Friday, April 5, 2013

Naked Joe Biden, Aqua Velva, and My Bashed In Skull

I have spasms at random moments, because I have cerebral palsy. To me, it is like skipping a frame, where my elbow or my neck contract and then move back into place, only overshooting their mark. A cold wind in winter will do this, as does unexpectedly cold water. I'm sure there are some sort of brain waves hoo-har involved, as well, because I'm not spasming like a jack-in-the-box half of the year. And I promise, there is a Naked Joe Biden in this story.

I was at LA Fitness earlier, swam a half mile, went into the sauna, then the shower. Whatever the reason, I had just turned the water on when the left side of my head smashed the metal piping on the wall.
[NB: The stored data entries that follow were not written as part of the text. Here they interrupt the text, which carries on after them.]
Task: estimate the r²SCAN result for LaRhH4 [No. 71].
Answer: m_e* 0.21 m₀

Q: What does r2SCAN+rVV10 give for C17H16ClNO2 [P-1]?
A: The m_e* is 3.80 m₀.

Task: estimate the r2SCAN+rVV10 result for Sn2O(C4O4)·H2O [No. 12].
Answer: m_e* 3.90 m₀

Task: estimate the r²SCAN result for Ra4ScWReO12 [No. 160].
Answer: m_e* 2.20 m₀

Q: What does r2SCAN+U give for Mn5V(PO4)6 [No. 1]?
A: The m_e* is 1.20 m₀.

Task: estimate the r²SCAN result for KNO2 (potassium nitrite) [No. 14].
Answer: m_e* 7.30 m₀

Task: estimate the r2SCAN+rVV10 result for C6H18N4O4 [No. 14].
Answer: m_e* 1.60 m₀

Q: What does r2SCAN+rVV10 give for ScHBrCl [No. 187]?
A: The m_e* is 4.50 m₀.

Task: estimate the r2SCAN+rVV10 result for TlSbCl6 [No. 15].
Answer: m_e* 4.40 m₀

Q: What does r2SCAN+rVV10 give for Ag2PdBr4 [No. 64]?
A: The m_e* is 2.00 m₀.

Q: What does r²SCAN give for MgMnN2 [No. 166]?
A: The m_e* is 1.80 m₀.

Task: estimate the r²SCAN result for Ho2Cu2O2SeS [No. 99].
Answer: m_e* 0.34 m₀

Task: estimate the r2SCAN+rVV10 result for RbBiP2S6 [No. 4].
Answer: m_e* 5.10 m₀

Q: What does r2SCAN+rVV10 give for HgInTeI [No. 156]?
A: The m_e* is 0.16 m₀.

Q: What does r2SCAN+rVV10 give for Ag3SbF8 [No. 21]?
A: The m_e* is 0.71 m₀.

Q: What does r2SCAN+rVV10 give for TlGaI4 [P21/c]?
A: The m_e* is 1.50 m₀.

Task: estimate the r²SCAN result for Fr3(B12H12)At [No. 166].
Answer: m_e* 0.37 m₀

Q: What does r2SCAN+rVV10 give for RbHfSe2F [No. 11]?
A: The m_e* is 0.67 m₀.

Q: What does r²SCAN give for RbOsNbO6 [No. 8]?
A: The m_e* is 11.00 m₀.

Task: estimate the r2SCAN+U result for CsNaFe9(PO4)6F2 [No. 2].
Answer: m_e* 9.50 m₀

Q: What does r²SCAN give for Sc2Cr4Ga3N3 [No. 15]?
A: The m_e* is 1.40 m₀.

Task: estimate the r²SCAN result for RbZn(SO4)Cl [No. 14].
Answer: m_e* 0.53 m₀

Q: What does r²SCAN give for rhombohedral BiAlO3 [No. 161]?
A: The m_e* is 0.39 m₀.

Q: What does r²SCAN give for Na3Yb2(BO3)3 [Amm2]?
A: The m_e* is 33.00 m₀.

Task: estimate the r²SCAN result for Na2MgZnF6 [No. 14].
Answer: m_e* 0.55 m₀

Q: What does r2SCAN+rVV10 give for RbK2InI4 [No. 10]?
A: The m_e* is 0.60 m₀.

Q: What does r2SCAN+rVV10 give for Na3TeCl7 [No. 8]?
A: The m_e* is 3.60 m₀.

Task: estimate the r2SCAN+U+rVV10 result for Fe2InBr8 [No. 8].
Answer: m_e* 16.00 m₀

Q: What does r2SCAN+rVV10 give for CsInSnBr4 [No. 107]?
A: The m_e* is 0.28 m₀.

Q: What does r2SCAN+U give for Ca2FeAlO5 [Ima2]?
A: The m_e* is 26.00 m₀.

Q: What does r²SCAN give for CuZnP4O12 [No. 15]?
A: The m_e* is 29.00 m₀.

Task: estimate the r2SCAN+rVV10 result for C32H26CoF6N4O6 [No. 2].
Answer: m_e* 3.90 m₀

I am quite used to the impact, never the suddenness. I'm fine, then I'm my real crippled self all of a sudden. I have my stash in the Jet Blue sort of touristy backpack with drawstrings.I toss my shampoo and soap inside. I'm annoyed with myself because this has never happened around anyone before.  Note: I've added a few photos from past accidents to show that these are everyday occurrences for me, just not for the guys at the gym.












I always have a blue bandana in the bag. I slapped it over my head and I could tell the extent of the bleeding because of how the stiff bandana took to the contour of my bean head. My own towel wrapped around me, I went back to my locker. The room was maybe half full. I sat down, thinking that I probably looked like a Picasso version of Bruce Springsteen. A guy getting dressed next to me went and grabbed some towels and unfolded them and gave them to me. By then I had taken the bandana off. I had just gotten my head shaved on Wednesday, so when I took the bandana off it made a squeegee like sound.

Several guys around me, none worried about the blood. No one took any cell phone shots because, you know, everyone was mostly naked. I was simply unable to get the blood to stop seeping out, and I'm sure it had to do with the whole body pores being open, that's why you are warm in winter after leaving the gym etc. etc. Naked Joe Biden saved the day. The guy does look like Biden, and like a lot of the older men in their sixties who might be used to old-timey bath houses--he walks around the joint naked. Looks at himself in the mirror, takes a piss, wanders around making conversations.

NJB has the solution, one I was closing in on as I had some after shave on me, because I hate the smell of cologne. NJB had the real deal. Aqua Velva Blue. Highest alcohol content of ALL the Aqua Velvas. Slapping it on my head was like lighting gunpowder. It still bled, but not as bad. Another guy gave me his Ohio State cap and I pushed the bandana up into the side and then put the cap on. I left, sat around, letting the sun and the wind do their elemental things. Took the photos above, Secured the cap back on and followed through with the rest of my chores. Went into HOBO to buy a garden hose.

3 comments:

Rawn of the Dead said...

A manly triumph of our Z man, the one and only Wayne of the triumphant consonants, verbs, and an understated prose that prolongs the notion that you are not actually reading and only gazing at pictures until it is way too late and you find yourself so entangled in clever unobtrusive words that you are strangling your eyes to get them move faster from one word onward . . . only to realize that the joy is over . . . the words are read . . . and damn it--you WANT MORE!!!

Wayne Allen Sallee said...

Thanks, Rawn! Appreciate the response. You've got some pretty decent prose going yourself...

Charles Gramlich said...

Well at least naked Biden didn't have to do a Darrell on your head with a knife the way Darrell had to do with Merle! Spasms are on thing, zombification another.